Here, Schmeling argues that classifying possession of small amounts of a controlled substance as a felony without a knowledge or intent constitutes cruel and unusual punishment. However, the Court of Appeals reasoned that the WA Supreme Court rejected a similar argument in State v. Smith. In that case, Smith was convicted of possession of more than 40 grams of marijuana, which was punished as a felony. He argued that the seriousness of the offense did not warrant classifying his crime as a felony. The court rejected Smith’s argument, noting that it was unaware of any authority supporting the proposition that classification alone could constitute cruel and unusual punishment. The court also held that Smith’s actual sentence was not grossly disproportionate to his offense. Consequently, under the traditional proportionality analysis, Smith controls. Therefore, classification of a crime as a felony despite the absence of a knowledge or intent requirement does not result in grossly disproportionate punishment.

2. WAS SCHMELING’S SENTENCE UNCONSTITUTIONAL GIVEN THE NATURE OF THE OFFENSE OR THE CHARACTERISTICS OF THE OFFENDER?

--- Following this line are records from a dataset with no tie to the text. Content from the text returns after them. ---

Relaxed surfaces of LaMg2Cu9 (P63/mmc)

Miller indices refer to the conventional cell with roughly a = 5.0 Å, c = 16.0 Å. A slab's termination, or an adsorbate's site, needn't be the most stable one. Unless it was free, the lattice is the bulk crystal's, which may come from another functional.

A (10-10) slab (54 Cu, 6 La and 12 Mg atoms), relaxed in r2SCAN:
72
Lattice="5.0385 0 0 0 16.0765 0 0 0 27.2947" pbc="T T F"
La 0 12.057 7.702
Cu 0 4.019 7.937
Cu 2.519 9.982 7.93
Cu 2.519 14.133 7.93
Mg 0 8.463 7.989
Mg 0 15.652 7.989
Cu 1.215 1.963 8.664
Cu 3.823 1.963 8.664
Cu 1.215 6.075 8.664
Cu 3.823 6.075 8.664
Cu 2.519 4.019 8.867
Cu 2.519 12.057 9.209
Cu 2.519 0.023 9.353
Cu 2.519 8.015 9.353
Cu 1.238 10.006 10.02
Cu 3.8 10.006 10.02
Cu 1.238 14.109 10.02
Cu 3.8 14.109 10.02
Cu 0 12.057 10.624
La 0 4.019 10.705
Mg 0 0.505 10.809
Cu 2.519 2.022 10.77
Cu 2.519 6.016 10.77
Mg 0 7.533 10.809
La 2.519 12.057 12.139
Mg 2.519 8.53 12.199
Cu 0 10.011 12.181
Cu 0 14.104 12.181
Mg 2.519 15.584 12.199
Cu 2.519 4.019 12.283
Cu 1.268 1.965 12.925
Cu 3.771 1.965 12.925
Cu 1.268 6.073 12.925
Cu 3.771 6.073 12.925
Cu 0 0 13.647
Cu 0 4.019 13.647
Cu 0 8.038 13.647
Cu 0 12.057 13.647
Cu 1.268 10.004 14.369
Cu 3.771 10.004 14.369
Cu 1.268 14.111 14.369
Cu 3.771 14.111 14.369
Cu 2.519 12.057 15.012
Mg 2.519 0.492 15.096
Cu 0 1.972 15.113
Cu 0 6.066 15.113
Mg 2.519 7.546 15.096
La 2.519 4.019 15.156
Mg 0 8.543 16.486
Cu 2.519 10.06 16.524
Cu 2.519 14.054 16.524
Mg 0 15.572 16.486
La 0 12.057 16.59
Cu 0 4.019 16.671
Cu 1.238 1.968 17.275
Cu 3.8 1.968 17.275
Cu 1.238 6.07 17.275
Cu 3.8 6.07 17.275
Cu 2.519 8.062 17.942
Cu 2.519 16.053 17.942
Cu 2.519 4.019 18.086
Cu 2.519 12.057 18.427
Cu 1.215 10.001 18.631
Cu 3.823 10.001 18.631
Cu 1.215 14.114 18.631
Cu 3.823 14.114 18.631
Mg 0 0.425 19.306
Mg 0 7.614 19.306
Cu 2.519 1.944 19.364
Cu 2.519 6.095 19.364
Cu 0 12.057 19.358
La 0 4.019 19.593

A (10-11) slab (54 Cu, 6 La and 12 Mg atoms), relaxed in r2SCAN with the first 26 atoms held:
72
Lattice="5.0385 0 0 2.5193 16.6582 0 0 0 27.9508" pbc="T T F"
Cu 2.519 8.89 11.709
Mg 2.519 15.596 12.031
La 5.039 10.874 12.257
Cu 2.519 0.366 12.429
Cu 2.519 6.615 12.608
Cu 2.519 12.863 12.787
La 5.039 2.355 12.959
Mg 5.039 14.292 13.184
Cu 2.519 4.339 13.507
Cu 2.519 10.493 13.661
Cu 3.787 8.315 13.828
Cu 6.29 8.315 13.828
Mg 5.039 5.772 13.886
Cu 2.519 1.974 14.362
Cu 3.787 16.456 14.521
Cu 6.29 16.456 14.521
Cu 2.519 14.372 14.713
Cu 3.787 12.288 14.906
Cu 6.29 12.288 14.906
Cu 5.039 10.112 15.064
Mg 2.519 6.314 15.54
Cu 1.268 3.771 15.599
Cu 3.771 3.771 15.599
Cu 5.039 1.593 15.766
Cu 5.039 7.747 15.92
Mg 5.039 14.453 16.242
Mg 2.519 0.014 7.997
La 2.519 12.055 8.068
Cu 5.039 1.377 8.327
Cu 5.039 13.969 8.633
La 2.519 3.548 8.663
Cu 5.039 7.682 8.733
Mg 2.519 15.376 9.053
Cu 5.039 5.437 9.352
Cu 5.039 11.618 9.429
Mg 2.519 6.991 9.629
Cu 3.78 9.506 9.635
Cu 6.297 9.506 9.635
Cu 5.039 3.109 10.11
Cu 1.266 0.947 10.339
Cu 3.773 0.947 10.339
Cu 5.039 15.494 10.555
Cu 3.758 13.412 10.687
Cu 6.319 13.412 10.687
Cu 2.519 11.274 10.812
Cu 1.269 4.899 11.376
Cu 3.769 4.899 11.376
Mg 5.039 7.449 11.381
Cu 2.519 2.757 11.481
La 2.519 9.71 16.52
Cu 2.519 15.906 16.654
Cu 5.039 5.472 16.755
Cu 5.039 11.658 16.963
La 2.519 1.181 17.211
Mg 2.519 13.154 17.49
Cu 5.039 3.188 17.695
Mg 2.519 4.571 18.01
Cu 1.261 7.145 18.01
Cu 3.778 7.145 18.01
Cu 5.039 9.222 18.237
Cu 5.039 13.257 18.716
Cu 3.807 15.35 18.673
Cu 6.27 15.35 18.673
Cu 5.039 0.757 18.941
Cu 3.733 11.134 18.973
Cu 6.344 11.134 18.973
Cu 2.519 8.933 19.245
Mg 5.039 5.236 19.63
Cu 1.302 2.702 19.67
Cu 3.736 2.702 19.67
Cu 2.519 0.523 19.897
Cu 2.519 6.41 19.891

A (0001) slab (18 Cu, 2 La and 4 Mg atoms), relaxed in r2SCAN with the first 9 atoms held:
24
Lattice="5.0385 0 0 -2.5193 4.3635 0 0 0 30.2338" pbc="T T F"
Cu 0 0 12.317
Cu 2.519 1.454 12.317
La 0 2.909 12.317
Cu 1.268 0.732 14.375
Cu 3.771 0.732 14.375
Cu 2.519 2.9 14.375
Mg 0 2.909 15.858
Cu 0 0 16.336
Mg 2.519 1.454 16.814
Mg 2.519 1.454 7.925
Cu 0 0 8.317
Mg 0 2.909 8.826
Cu 1.269 0.732 10.26
Cu 3.77 0.732 10.26
Cu 2.519 2.899 10.26
Cu 0 1.466 18.293
Cu -1.25 3.631 18.293
Cu 1.25 3.631 18.293
Cu 0 0 20.339
Cu 0 2.909 20.335
La 2.519 1.454 20.372
Cu 0 1.455 22.329
Cu -1.259 3.636 22.329
Cu 1.259 3.636 22.329

A (10-12) slab (54 Cu, 6 La and 12 Mg atoms), relaxed in r2SCAN:
72
Lattice="5.0385 0 0 0 18.2925 0 0 0 27.1447" pbc="T T F"
Cu 0 3.487 7.877
Cu 0 1.04 8.275
Cu 1.303 5.541 8.337
Cu 3.736 5.541 8.337
Mg 0 16.474 8.471
Mg 2.519 7.981 8.762
La 2.519 2.677 8.954
Cu 0 12.017 9.102
Cu 0 9.504 9.386
Cu 1.238 14.168 9.52
Cu 3.801 14.168 9.52
Cu 0 7.046 9.756
Cu 2.519 16.164 9.794
Cu 1.251 18.225 10.096
Cu 3.787 18.225 10.096
Cu 0 4.585 10.166
La 2.519 11.326 10.182
Cu 0 2.098 10.47
Mg 2.519 5.83 10.827
Cu 1.283 8.439 11.273
Cu 3.755 8.439 11.273
Cu 0 13.101 11.351
Mg 0 15.945 11.385
Cu 2.519 1.447 11.632
Cu 0 10.61 11.579
Cu 1.262 3.571 12.015
Cu 3.777 3.571 12.015
Cu 2.519 17.232 12.028
Mg 2.519 14.375 12.064
Mg 0 6.106 12.536
Cu 2.519 9.951 12.816
La 0 0.742 13.017
Cu 2.519 7.423 13.191
Cu 1.28 12.065 13.212
Cu 3.759 12.065 13.212
Cu 2.519 4.983 13.572
Cu 0 14.129 13.572
Cu 1.28 16.194 13.932
Cu 3.759 16.194 13.932
Cu 2.519 2.543 13.954
La 0 9.224 14.127
Cu 2.519 0.015 14.328
Mg 0 3.859 14.608
Cu 1.262 6.394 15.129
Cu 3.777 6.394 15.129
Cu 2.519 11.026 15.117
Mg 2.519 13.883 15.081
Cu 2.519 8.518 15.513
Cu 0 17.648 15.566
Mg 0 12.313 15.76
Cu 0 15.158 15.794
Cu 1.283 1.526 15.872
Cu 3.755 1.526 15.872
Mg 2.519 4.136 16.318
Cu 0 7.867 16.675
Cu 0 5.38 16.978
Cu 1.251 10.033 17.049
Cu 3.787 10.033 17.049
La 2.519 16.932 16.963
Cu 0 2.92 17.388
Cu 2.519 12.094 17.351
Cu 1.238 14.09 17.625
Cu 3.801 14.09 17.625
Cu 0 0.462 17.759
Cu 0 16.241 18.043
La 2.519 7.289 18.191
Mg 2.519 1.984 18.383
Mg 0 11.784 18.674
Cu 1.303 4.425 18.807
Cu 3.736 4.425 18.807
Cu 0 8.926 18.87
Cu 0 6.478 19.268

This analysis involves two steps. First, the reviewing court considers “objective indicia of society’s standards (categorical approach), as expressed in legislative enactments and state practice” to determine whether there is a national consensus against the sentencing practice at issue. Second, the reviewing court considers precedent and its own understanding and interpretation of the Eighth Amendment to determine in the exercise of its own independent judgment whether the punishment is unconstitutional.

The Court acknowledged that Schmeling wanted them to apply a categorical approach. However, the Court of Appeals declined to apply the categorical approach to punishment of adult drug offenders like Schmeling. It held that under State v. Smith, RCW 69.50.4013 does not violate the Eighth Amendment even though it punishes the possession of small amounts of controlled substances as a felony without imposing a knowledge or intent element.

3. DID SCHMELING’S SENTENCE VIOLATE DUE PROCESS?

In short, the Court held that RCW 69.50.4013 does NOT violate due process even though it makes possession of drug residue a crime without requiring any culpable mental state.

The court reasoned that Strict Liability Crimes – crimes with no knowledge or intent  requirement – do not necessarily violate due process. “We do not go with Blackstone in saying that ‘a vicious will’ is necessary to constitute a crime, for conduct alone without regard to the intent of the doer is often sufficient. There is wide latitude in the lawmakers to declare an offense and to exclude elements of knowledge and diligence from its definition.”

The Court of Appeals further reasoned that WA’s Supreme Court repeatedly has stated that the legislature has the authority to create strict liability crimes that do not include a culpable mental state. Also, our Supreme Court twice has directly addressed in two other cases whether the elements of possession of a controlled substance under prior versions of RCW 69.50.4013 contains a knowledge or intent element. Those cases were State v. Bradshaw and State v. Cleppe. In both cases, the court held that the legislature deliberately omitted knowledge and intent as elements of the crime and that it would not imply the existence of those elements.

Here, Schmeling cites two cases from other jurisdictions holding that a strict liability offense violated due process. However, given our Supreme Court’s repeated approval of the legislature’s authority to adopt strict liability crimes, the Court found Schmelling’s arguments unpersuasive.

In sum, the Court of Appeals held that RCW 69.50.4013 does NOT violate due process even though it does not require the State to prove intent or knowledge to convict an offender of possession of a small amount of a controlled substance. It affirmed Schmeling’s conviction and sentence.